A code snippet like this:

import logging


def main():
    logging.basicConfig(level="INFO")
    logging.info("Hey I'm a logger!")
    
    
if __name__ == '__main__':
    main()

Will produce this:

INFO:root:Hey I'm a logger!

This log is nice and handy, but when you want to query this kind of data, you will have to use regex’s in order to find specific data.

For example a log like this:

INFO:root:Sending Email to username: 'Jack Sparrow' regarding server_ip: '192.168.1.2'

When you want to get all the server_ip’s you need to parse the data, which is not a fun activity.

Json to the rescue!

import logging


def main():
    logging.info("Sending Email to username: 'Jack Sparrow'                                    regarding server_ip: '192.168.1.2'")


if __name__ == '__main__':
    logging.basicConfig(level="INFO")
    logging.info("Creating handler")
    root = logging.getLogger()
    hdlr = root.handlers[0]
    json_format = logging.Formatter('{"time": "%(asctime)s", "level": "%(levelname)s", "message": "%(message)s"}')
    hdlr.setFormatter(json_format)
    main()

We create a logging handler naturally by logging(“creating handler”).
We set a format for the log in json format.

Now the output will be in json format:

{"time": "2020-06-22 15:13:21,300", "level": "INFO", "message": "Sending Email to username: 'Jack Sparrow' regarding server_ip: '192.168.1.2' "}

Now we have separation of fields where the log is in the message field. We can now filter easily based on time or log level. But we can do better!

We want to be able to create additional fields which we’ll use as filters, these fields should also be dynamic so we can have different fields in the logs across our application.

Dynamic formatter

import logging
import json


def logging_override(name: str, extra: dict):
    logger = logging.getLogger(name)
    logger.setLevel(logging.INFO)
    stream_handler = logging.StreamHandler()
    basic_dict = {"time": "%(asctime)s", "level": "%(levelname)s", "message": "%(message)s"}
    full_dict = {**basic_dict, **extra}
    stream_formatter = logging.Formatter(json.dumps(full_dict))
    stream_handler.setFormatter(stream_formatter)
    if not logger.handlers:
        logger.addHandler(stream_handler)
    logger.handlers[0] = stream_handler
    logger = logging.LoggerAdapter(logger, extra)
    return logger


def main():
    logging.info("Sending Email to username: 'Jack Sparrow' regarding server_ip: '192.168.1.2'")
    extra = {'server_ip': '192.168.1.2', 'username': 'Jack Sparrow'}
    logger = logging_override("json", extra)
    logger.info("Sending Email to username: 'Jack Sparrow' regarding server_ip: '192.168.1.2'")
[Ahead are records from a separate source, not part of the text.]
Relaxed surfaces of GaLiMg4F12 (I41md)

Miller indices refer to the conventional cell with roughly a = 6.5 Å, c = 18.2 Å. A slab's termination, or an adsorbate's site, needn't be the most stable one. Unless it was free, the lattice is the bulk crystal's, which may come from another functional.

A (100) slab with CO added as an adsorbate (1 C, 72 F, 6 Ga, 6 Li, 24 Mg and 1 O atoms), relaxed in r2SCAN with the first 66 atoms held:
110
Lattice="6.5229 0 0 0 18.1301 0 0 0 23.4949" pbc="T T F"
F 3.261 1.459 5.909
F 3.261 7.667 5.91
F 3.261 13.584 5.87
F 3.261 4.518 5.98
F 3.261 10.468 5.963
F 3.261 16.519 5.972
Li 3.261 12.181 6.897
Mg 3.261 2.936 7.048
F 1.241 6.05 7.038
F 5.282 6.05 7.038
F 1.236 3.002 7.11
F 5.286 3.002 7.11
Mg 3.261 6.043 7.061
F 1.233 9.061 7.065
Ga 3.261 9.084 7.107
F 5.29 9.061 7.065
F 1.184 12.17 7.094
F 5.339 12.17 7.094
Mg 3.261 15.003 7.091
Mg 3.261 18.058 7.058
F 1.276 0.028 7.163
F 5.247 0.028 7.163
F 1.216 14.952 7.168
F 5.307 14.952 7.168
Mg 0 1.437 7.309
Mg 0 4.486 7.304
Mg 0 7.51 7.316
Mg 0 10.611 7.28
Li 0 16.745 7.282
Ga 0 13.616 7.352
F 3.261 7.635 8.351
F 3.261 1.562 8.535
F 3.261 10.349 8.49
F 3.261 16.584 8.544
F 3.261 4.613 8.566
F 3.261 13.611 8.555
F 0 4.583 9.176
F 0 7.507 9.205
F 0 10.536 9.18
F 0 13.554 9.226
F 0 1.458 9.258
F 0 16.736 9.259
F 1.929 0.032 10.497
F 4.593 0.032 10.497
Ga 0 0.051 10.497
Mg 3.261 1.586 10.497
Li 0 3.115 10.497
F 2.013 3.171 10.497
F 4.51 3.171 10.497
Ga 3.261 4.598 10.497
Mg 0 5.973 10.497
F 1.993 5.999 10.497
F 4.53 5.999 10.497
Li 3.261 7.623 10.497
Mg 0 9.006 10.497
F 1.92 9.038 10.497
F 4.602 9.038 10.497
Mg 3.261 10.458 10.497
Mg 0 12 10.497
F 1.955 11.994 10.497
F 4.568 11.994 10.497
Mg 3.261 13.549 10.497
F 1.927 15.081 10.497
F 4.596 15.081 10.497
Mg 0 15.186 10.497
Mg 3.261 16.571 10.497
F 0.002 1.461 11.738
F 0.019 16.751 11.726
F 0.001 4.582 11.819
F 0.002 7.502 11.789
F 0.038 10.511 11.785
F 0.039 13.546 11.814
F 3.262 4.614 12.432
F 3.188 13.593 12.443
F 3.201 16.608 12.445
F 3.251 1.564 12.465
F 3.222 10.356 12.504
F 3.266 7.642 12.65
F 5.279 15.087 13.522
Li 6.497 16.743 13.648
Mg 6.517 1.441 13.683
Mg 0.001 4.492 13.69
Mg 0.004 7.516 13.676
Mg 0.026 10.614 13.667
F 5.281 12.083 13.654
Ga 6.405 13.633 13.746
F 5.232 0.037 13.817
Mg 3.25 15.037 13.817
F 1.262 0.026 13.863
Mg 3.26 2.944 13.946
F 1.234 3.005 13.892
F 5.285 3.008 13.888
Mg 3.265 6.053 13.935
F 1.242 9.059 13.942
Ga 3.272 9.099 13.89
F 5.296 9.069 13.913
F 1.208 14.913 13.921
Mg 3.249 18.065 13.943
F 1.244 6.054 13.96
F 5.286 6.054 13.96
F 1.138 12.178 14.024
Li 3.268 12.198 13.981
F 3.262 4.526 15.018
F 3.281 10.496 15.025
F 3.29 16.5 15.015
F 3.26 1.466 15.093
F 3.277 7.682 15.091
F 3.633 13.617 15.059
C 5.842 13.718 15.86
O 5.697 13.8 16.968

A (100) slab with CO added as an adsorbate (1 C, 72 F, 6 Ga, 6 Li, 24 Mg and 1 O atoms), relaxed in r2SCAN with the first 66 atoms held:
110
Lattice="6.5229 0 0 0 18.1301 0 0 0 23.4949" pbc="T T F"
F 3.261 1.459 5.909
F 3.261 7.667 5.91
F 3.261 13.584 5.87
F 3.261 4.518 5.98
F 3.261 10.468 5.963
F 3.261 16.519 5.972
Li 3.261 12.181 6.897
Mg 3.261 2.936 7.048
F 1.241 6.05 7.038
F 5.282 6.05 7.038
F 1.236 3.002 7.11
F 5.286 3.002 7.11
Mg 3.261 6.043 7.061
F 1.233 9.061 7.065
Ga 3.261 9.084 7.107
F 5.29 9.061 7.065
F 1.184 12.17 7.094
F 5.339 12.17 7.094
Mg 3.261 15.003 7.091
Mg 3.261 18.058 7.058
F 1.276 0.028 7.163
F 5.247 0.028 7.163
F 1.216 14.952 7.168
F 5.307 14.952 7.168
Mg 0 1.437 7.309
Mg 0 4.486 7.304
Mg 0 7.51 7.316
Mg 0 10.611 7.28
Li 0 16.745 7.282
Ga 0 13.616 7.352
F 3.261 7.635 8.351
F 3.261 1.562 8.535
F 3.261 10.349 8.49
F 3.261 16.584 8.544
F 3.261 4.613 8.566
F 3.261 13.611 8.555
F 0 4.583 9.176
F 0 7.507 9.205
F 0 10.536 9.18
F 0 13.554 9.226
F 0 1.458 9.258
F 0 16.736 9.259
F 1.929 0.032 10.497
F 4.593 0.032 10.497
Ga 0 0.051 10.497
Mg 3.261 1.586 10.497
Li 0 3.115 10.497
F 2.013 3.171 10.497
F 4.51 3.171 10.497
Ga 3.261 4.598 10.497
Mg 0 5.973 10.497
F 1.993 5.999 10.497
F 4.53 5.999 10.497
Li 3.261 7.623 10.497
Mg 0 9.006 10.497
F 1.92 9.038 10.497
F 4.602 9.038 10.497
Mg 3.261 10.458 10.497
Mg 0 12 10.497
F 1.955 11.994 10.497
F 4.568 11.994 10.497
Mg 3.261 13.549 10.497
F 1.927 15.081 10.497
F 4.596 15.081 10.497
Mg 0 15.186 10.497
Mg 3.261 16.571 10.497
F 0 1.458 11.737
F 6.522 13.572 11.748
F 0 16.738 11.736
F 0 4.579 11.816
F 6.522 7.497 11.775
F -0.001 10.539 11.841
F 3.261 4.606 12.43
F 3.263 13.617 12.441
F 3.261 1.559 12.461
F 3.264 10.357 12.502
F 3.261 16.586 12.454
F 3.264 7.62 12.631
Ga 0 13.63 13.613
Mg 0 1.437 13.684
Mg 0 4.484 13.687
Mg 6.522 7.504 13.656
Li 6.522 16.747 13.709
F 1.275 0.029 13.838
F 5.247 0.029 13.836
Mg 0.003 10.613 13.782
F 1.216 14.967 13.821
F 5.307 14.967 13.821
Mg 3.261 2.936 13.945
F 1.236 3.001 13.887
F 5.286 3.001 13.886
Mg 3.261 6.039 13.928
F 1.247 9.031 13.891
F 5.278 9.034 13.899
Ga 3.262 9.076 13.866
F 1.194 12.201 13.855
F 5.332 12.2 13.864
Mg 3.261 15.004 13.905
Mg 3.261 18.058 13.938
F 1.24 6.044 13.952
F 5.282 6.043 13.952
Li 3.262 12.191 14.041
F 3.261 4.518 15.017
F 3.256 10.459 15.027
F 3.262 16.518 15.029
F 3.262 1.46 15.088
F 3.261 7.666 15.079
F 3.26 13.571 15.119
C 0.035 10.703 16.176
O 0.057 10.813 17.289

A (100) slab (72 F, 6 Ga, 6 Li and 24 Mg atoms), relaxed in r2SCAN with the first 66 atoms held:
108
Lattice="6.5229 0 0 0 18.1301 0 0 0 23.4949" pbc="T T F"
F 3.261 1.459 5.909
F 3.261 7.667 5.91
F 3.261 13.584 5.87
F 3.261 4.518 5.98
F 3.261 10.468 5.963
F 3.261 16.519 5.972
Li 3.261 12.181 6.897
Mg 3.261 2.936 7.048
F 1.241 6.05 7.038
F 5.282 6.05 7.038
F 1.236 3.002 7.11
F 5.286 3.002 7.11
Mg 3.261 6.043 7.061
F 1.233 9.061 7.065
Ga 3.261 9.084 7.107
F 5.29 9.061 7.065
F 1.184 12.17 7.094
F 5.339 12.17 7.094
Mg 3.261 15.003 7.091
Mg 3.261 18.058 7.058
F 1.276 0.028 7.163
F 5.247 0.028 7.163
F 1.216 14.952 7.168
F 5.307 14.952 7.168
Mg 0 1.437 7.309
Mg 0 4.486 7.304
Mg 0 7.51 7.316
Mg 0 10.611 7.28
Li 0 16.745 7.282
Ga 0 13.616 7.352
F 3.261 7.635 8.351
F 3.261 1.562 8.535
F 3.261 10.349 8.49
F 3.261 16.584 8.544
F 3.261 4.613 8.566
F 3.261 13.611 8.555
F 0 4.583 9.176
F 0 7.507 9.205
F 0 10.536 9.18
F 0 13.554 9.226
F 0 1.458 9.258
F 0 16.736 9.259
F 1.929 0.032 10.497
F 4.593 0.032 10.497
Ga 0 0.051 10.497
Mg 3.261 1.586 10.497
Li 0 3.115 10.497
F 2.013 3.171 10.497
F 4.51 3.171 10.497
Ga 3.261 4.598 10.497
Mg 0 5.973 10.497
F 1.993 5.999 10.497
F 4.53 5.999 10.497
Li 3.261 7.623 10.497
Mg 0 9.006 10.497
F 1.92 9.038 10.497
F 4.602 9.038 10.497
Mg 3.261 10.458 10.497
Mg 0 12 10.497
F 1.955 11.994 10.497
F 4.568 11.994 10.497
Mg 3.261 13.549 10.497
F 1.927 15.081 10.497
F 4.596 15.081 10.497
Mg 0 15.186 10.497
Mg 3.261 16.571 10.497
F 6.522 1.459 11.736
F 0 16.737 11.736
F 0 4.583 11.818
F 0 7.507 11.789
F 0.001 10.536 11.814
F 0.005 13.555 11.769
F 3.262 4.612 12.429
F 3.259 13.611 12.44
F 3.26 1.563 12.459
F 3.262 10.351 12.503
F 3.261 16.586 12.45
F 3.264 7.638 12.641
Ga 0.004 13.618 13.642
Mg 0 1.44 13.685
Mg 0.001 4.489 13.69
Mg 0.002 7.513 13.678
Mg 0.006 10.613 13.714
Li 6.52 16.749 13.712
F 1.275 0.03 13.832
F 5.247 0.033 13.831
F 1.219 14.951 13.838
F 5.31 14.958 13.812
Mg 3.262 2.94 13.944
F 1.237 3.005 13.882
F 5.286 3.006 13.882
Mg 3.263 6.046 13.931
F 1.236 9.063 13.929
Ga 3.265 9.088 13.887
F 5.293 9.064 13.928
F 1.19 12.171 13.901
F 5.346 12.172 13.9
Mg 3.268 15.006 13.903
Mg 3.26 18.062 13.936
F 1.243 6.052 13.952
F 5.283 6.052 13.953
Li 3.256 12.185 14.099
F 3.262 4.522 15.013
F 3.265 10.472 15.031
F 3.265 16.522 15.021
F 3.259 1.464 15.084
F 3.265 7.671 15.083
F 3.276 13.588 15.125
Relaxed structures from a DFT study of these cases:
- Al on Ga's site with added H near the interface of amorphous HfO2 on amorphous InGa3Zn2O8
- Al on Ga's site near the interface of amorphous HfO2 on amorphous InGa3Zn2O8

They can include metastable forms and reference structures, such as a clean host or a free molecule. Learned potentials proposed many of the starting structures, and made any amorphous part.

A periodic cell (AlGa29Hf40In10O160Zn20, charge -1, net moment 1 μB), relaxed in r2SCAN:
260
Lattice="11 0 0 0 11 0 0 0 25.96" pbc="T T T"
Ga 0.86 4.837 0.192
O 0.636 1.328 0.371
Ga 1.814 9.346 0.547
O 4.276 10.981 0.649
O 4.515 5.729 0.714
O 0.554 8.024 0.791
O 10.267 5.821 0.944
O 3.455 8.449 0.9
Zn 4.767 1.88 0.988
In 9.732 2.431 1.093
O 7.684 9.959 1.312
Zn 7.282 0.851 1.718
O 1.832 5.497 1.673
O 7.175 5.86 1.703
Zn 7.076 7.966 1.792
In 9.778 9.813 1.83
O 1.032 10.352 1.926
Ga 1.4 1.284 2.131
O 6.222 2.61 2.128
Zn 5.72 4.563 2.098
Ga 4.499 9.768 2.091
O 3.155 2.02 2.172
Ga 0.506 6.766 2.262
O 9.039 7.781 2.318
O 0.583 3.027 2.377
O 9.333 0.855 2.468
O 8.881 3.714 2.544
Ga 8.89 5.597 2.526
In 3.467 6.76 2.462
Zn 2.636 3.833 2.701
O 5.229 8.07 2.854
O 5.761 0.049 2.982
O 1.706 7.849 3.147
O 4.242 4.902 3.371
O 3.332 10.157 3.467
Zn 7.559 2.834 3.634
O 10.587 5.789 3.553
Zn 4.047 1 3.707
Ga 1.494 9.652 3.736
Ga 0.168 4.062 3.889
O 10.318 9.634 3.979
O 1.175 0.75 4.058
O 8.166 6.05 4.275
In 10.088 0.789 4.515
In 9.067 7.944 4.491
Ga 6.746 10.645 4.468
O 1.904 4.266 4.557
Ga 5.448 7.875 4.715
O 7.105 8.877 4.676
O 8.016 0.98 4.931
O 3.463 6.895 4.882
O 10.231 2.965 5.03
O 6.588 3.561 5.08
Ga 3.471 5.045 5.17
O 3.689 1.966 5.266
Ga 7.215 5.184 5.544
O 1.624 9.313 5.601
O 5.892 6.429 5.724
O 5.882 0.222 5.99
In 1.911 1.231 6.026
Ga 2.761 8.019 6.145
Zn 5.066 2.896 6.172
O 4.579 8.683 6.351
O 9.74 7.902 6.46
O 10.824 0.323 6.571
Zn 0.022 9.315 6.704
Ga 7.463 1.098 6.774
Ga 10.447 3.397 6.802
O 4.077 4.522 6.85
Ga 4.751 10.368 7.129
O 1.071 2.671 7.304
O 7.937 5.186 7.268
O 10.539 5.154 7.276
O 3.045 0.013 7.412
Zn 5.661 7.227 7.425
O 6.314 2.317 7.573
O 9.099 2.31 7.58
Ga 9.13 6.607 7.619
O 2.041 7.439 7.739
O 8.323 10.752 7.807
Ga 9.939 0.632 8.231
O 7.414 7.638 8.248
Zn 0.944 5.871 8.259
O 5.781 10.389 8.64
In 7.693 3.602 8.67
O 0.407 9.805 8.685
Ga 4.209 4.66 8.785
O 4.549 6.647 8.901
Ga 7.466 9.411 8.874
Ga 2.209 10.333 8.913
Zn 1.759 2.645 9.021
Zn 5.463 1.529 9.177
O 3.767 2.862 9.155
O 10.224 6.891 9.216
Ga 2.847 7.387 9.487
O 6.015 4.606 9.62
O 2.364 5.466 9.607
O 3.464 9.171 9.608
O 1.947 0.771 9.988
Ga 10.751 8.664 10.036
O 9.922 1.004 10.075
O 7.183 2.031 10.079
In 6.337 6.639 10.191
O 8.982 9.316 10.161
O 8.87 4.146 10.447
O 6.451 8.83 10.503
Ga 9.561 5.861 10.668
O 1.352 7.832 10.685
Ga 4.889 9.895 10.675
O 4.849 0.719 10.798
O 1.142 3.139 10.77
Ga 8.301 0.916 11.021
Zn 0.5 0.414 11.173
In 3.313 2.009 11.204
O 8.159 6.843 11.205
Ga 1.84 4.815 11.404
Zn 7.193 3.463 11.525
O 3.54 4.045 11.692
O 10.976 5.311 11.688
Ga 7.977 8.788 11.703
O 5.084 6.707 11.875
O 0.161 9.582 11.928
In 10.256 3.131 11.991
O 7.706 10.667 12.231
O 4.554 9.399 12.402
O 8.32 2.1 12.509
Ga 4.743 5.079 12.515
Al 1.123 8.038 12.518
O 10.975 1.301 12.839
O 2.073 6.385 12.817
O 2.81 0.956 12.933
O 6.235 4.128 12.975
Zn 5.709 8.075 13.199
O 1.31 3.748 13.339
O 10.634 7.425 13.379
O 7.615 8.236 13.399
Zn 10.375 10.399 13.482
Zn 3.438 10.227 13.612
O 9.717 4.187 13.802
Hf 0.25 5.526 13.856
O 2.08 8.635 14.01
Hf 7.417 0.811 14.08
Hf 1.56 1.967 14.092
O 4.285 5.259 14.362
Zn 8.957 7.464 14.534
O 5.726 2.027 14.701
Hf 3.163 6.945 14.676
O 8.921 10.681 14.742
Hf 5.716 4.022 15.032
O 4.908 7.956 14.966
O 0.519 10.794 15.072
O 8.47 2.142 15.338
O 6.122 10.618 15.275
O 1.657 5.69 15.356
O 3.039 2.454 15.497
O 3.301 10.578 15.519
O 7.31 5.066 15.579
O 10.062 5.971 15.595
O 0.41 2.192 15.763
Hf 9.12 4.101 15.785
Hf 9.939 0.856 16.108
Hf 4.601 0.989 16.104
Hf 1.576 9.469 16.14
O 7.95 7.894 16.153
Hf 6.161 8.863 16.417
O 2.696 7.68 16.587
O 10.987 8.124 16.697
O 5.399 3.937 17.022
O 10.95 4.132 17.036
Hf 1.826 2.996 17.145
Hf 0.681 6.222 17.067
O 5.469 7.181 17.543
O 10.091 10.392 17.51
O 5.94 1.201 17.611
O 8.432 4.275 17.703
Hf 9.126 8.5 17.739
Hf 6.84 5.626 17.792
O 9.511 1.84 17.887
O 3.488 1.876 17.889
O 4.931 9.707 17.922
O 7.476 9.693 17.909
O 2.138 10.111 17.885
O 2.178 4.834 18.004
Hf 3.679 8.078 18.423
O 1.034 1.795 18.561
O 8.228 6.847 18.673
Hf 5.271 2.84 18.795
Hf 10.048 3.653 18.883
O 10.744 5.771 18.892
O 1.647 7.517 18.972
Hf 6.397 10.935 19.219
Hf 10.059 0.425 19.259
Hf 2.661 0.506 19.316
O 6.058 4.774 19.406
O 10.13 8.437 19.541
O 3.828 6.46 19.672
O 6.911 2.094 19.789
Hf 1.774 5.627 19.912
O 4.617 0.928 19.988
O 3.242 9.417 20.086
O 8.351 10.808 20.123
O 8.839 4.525 20.242
O 0.766 10.788 20.172
O 0.715 3.91 20.313
O 4.178 3.438 20.424
Hf 9.456 6.498 20.432
O 9.839 2.092 20.467
Hf 0.963 8.771 20.508
O 6.132 9.743 20.936
O 2.348 1.615 21.129
Hf 4.737 5.317 21.172
Hf 7.622 3.243 21.28
O 0.405 6.79 21.257
O 8.048 7.683 21.305
Hf 0.543 2.307 21.532
O 2.65 5.581 21.738
Hf 8.099 9.623 21.808
Hf 4.358 9.038 21.859
O 10.264 9.475 21.924
Hf 4.201 2.006 21.995
O 6.638 4.89 21.966
O 5.292 7.174 22.007
O 2.275 8.43 22.147
O 9.138 5.705 22.446
O 6.222 2.128 22.489
O 4.207 10.956 22.509
O 8.694 2.814 22.944
O 4.24 3.969 22.894
Hf 7.239 6.663 22.935
O 0.462 3.484 23.124
Hf 1.623 6.749 23.073
O 0.418 0.933 23.223
O 7.216 8.689 23.492
O 8.666 10.757 23.486
Hf 10.659 10.145 23.738
Hf 9.634 4.394 23.885
O 0.304 8.188 23.946
O 3.158 1.708 24.009
O 4.28 8.916 24.006
Hf 7.098 2.186 24.398
O 5.797 5.953 24.45
O 3.104 6.357 24.389
O 0.309 5.782 24.511
Hf 3.913 10.854 24.55
O 6.061 0.294 24.667
Hf 1.259 2.178 24.659
O 8.489 6.52 24.713
Hf 4.14 4.473 24.785
O 1.912 10.274 24.936
O 8.012 3.913 25.066
Hf 7.492 9.954 25.151
O 5.412 2.984 25.384
Hf 4.636 7.447 25.353
Hf 10.184 7.35 25.395
O 10.663 3.487 25.52
O 2.323 3.819 25.46
O 9.597 9.401 25.501
Zn 7.187 5.473 25.81
O 8.202 1.259 25.869
O 6.297 8.37 25.954

A periodic cell (AlGa29Hf40In10O160Zn20), relaxed in r2SCAN:
260
Lattice="11 0 0 0 11 0 0 0 25.96" pbc="T T T"
O 6.268 8.382 0.001
Ga 0.854 4.843 0.185
O 0.616 1.335 0.382
Ga 1.795 9.362 0.556
O 4.502 5.738 0.734
O 4.285 10.982 0.665
O 0.486 8.086 0.846
O 10.264 5.839 0.948
O 3.426 8.451 0.912
Zn 4.761 1.887 0.978
In 9.731 2.432 1.099
O 7.686 9.958 1.31
Zn 7.277 0.844 1.722
O 1.818 5.512 1.673
O 7.171 5.855 1.702
Zn 7.065 7.969 1.776
In 9.772 9.807 1.828
O 1.031 10.376 1.948
Zn 5.693 4.569 2.048
Ga 1.392 1.296 2.13
O 6.212 2.616 2.138
Ga 4.491 9.769 2.095
O 3.146 2.023 2.165
Ga 0.501 6.779 2.273
O 0.579 3.037 2.392
O 9.003 7.776 2.35
O 9.32 0.858 2.489
Ga 8.886 5.619 2.531
In 3.459 6.753 2.46
O 8.898 3.729 2.559
Zn 2.61 3.834 2.695
O 5.225 8.076 2.844
O 5.769 0.052 2.998
O 1.701 7.859 3.169
O 4.234 4.862 3.362
O 3.336 10.169 3.482
Zn 7.527 2.907 3.612
O 10.583 5.802 3.563
Zn 4.056 1.014 3.692
Ga 1.491 9.676 3.734
Ga 0.141 4.069 3.898
O 10.294 9.637 3.99
O 1.16 0.773 4.074
O 8.172 6.035 4.306
In 10.069 0.79 4.527
In 9.037 7.949 4.501
Ga 6.716 10.647 4.505
O 1.881 4.261 4.573
Ga 5.437 7.866 4.697
O 7.079 8.878 4.706
O 3.496 6.862 4.821
O 8.018 0.923 5.002
O 10.224 2.964 5.055
O 6.638 3.539 5.14
O 3.695 2.04 5.215
Ga 3.479 5.002 5.154
Ga 7.219 5.186 5.583
O 1.602 9.325 5.591
O 5.893 6.431 5.717
O 5.829 0.231 6.011
In 1.907 1.351 5.99
Ga 2.728 7.992 6.029
Zn 5.093 2.858 6.193
O 4.532 8.688 6.31
O 9.697 7.918 6.473
O 10.813 0.349 6.583
Zn 10.993 9.332 6.676
Ga 7.447 1.058 6.819
Ga 10.404 3.379 6.834
O 4.082 4.489 6.837
Ga 4.673 10.356 7.139
O 1.06 2.714 7.327
O 10.47 5.14 7.313
O 7.889 5.223 7.333
O 2.998 0.128 7.379
Zn 5.671 7.275 7.386
O 6.318 2.292 7.617
O 9.09 2.3 7.648
Ga 9.122 6.624 7.647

The logging_override function receives the name of the logger(can be anything) and a dictionary which contains the extra fields with their values.

We take a basic dictionary containing common fields and merge it with the extra dictionary(In python 3.9 this can be done with a dictionary union |).
We use the json library to create a json object of this merged dictionary and use it as the logging formatter.
A logger object is returned and can then be used.

The output would be this:

INFO:root:Creating handler
{"time": "2020-06-22 15:13:21,300", "level": "INFO", "message": "Sending Email to username: 'Jack Sparrow' regarding server_ip: '192.168.1.2' ",}
{"time": "2020-06-22 15:13:21,300", "level": "INFO", "message": "Sending Email to username: 'Jack Sparrow' regarding server_ip: '192.168.1.2'", "server_ip": "192.168.1.2", "username": "Jack Sparrow"}

The Latter containing the additional fields of server_ip and username.

Fluentd — Shipping the logs

Fluentd is simple to configure and configuration can be found here:

Recipe Json To Elasticsearch

fluentd.conf should look like this (just copy and paste this into fluentd.conf): After that, you can start fluentd and…

docs.fluentd.org

Fluent allows sending the logs in json format as shown in the link above which is perfect for our use case.

Kibana — Visualizing the logs

Now that the logs are arriving in your Elasticsearch, Kibana allows to easily filter the logs based on whatever fields you want. If we want to see how many Emails were sent to every user every day, we can filter for logs containing “Email sent” where field username exists, and count logs in a day by username field.

The vertical bar visualization allows us to stack the daily emails and split them(with cool colors) based on username filters.

Kibana allows many different visualizations of your logs including creating dashboards. I found it far easier to get specific data the more dynamic my log fields were.

Conclusion

I hope this provides readers with the push they need to start logging in a more dynamic way and visualizing their logs.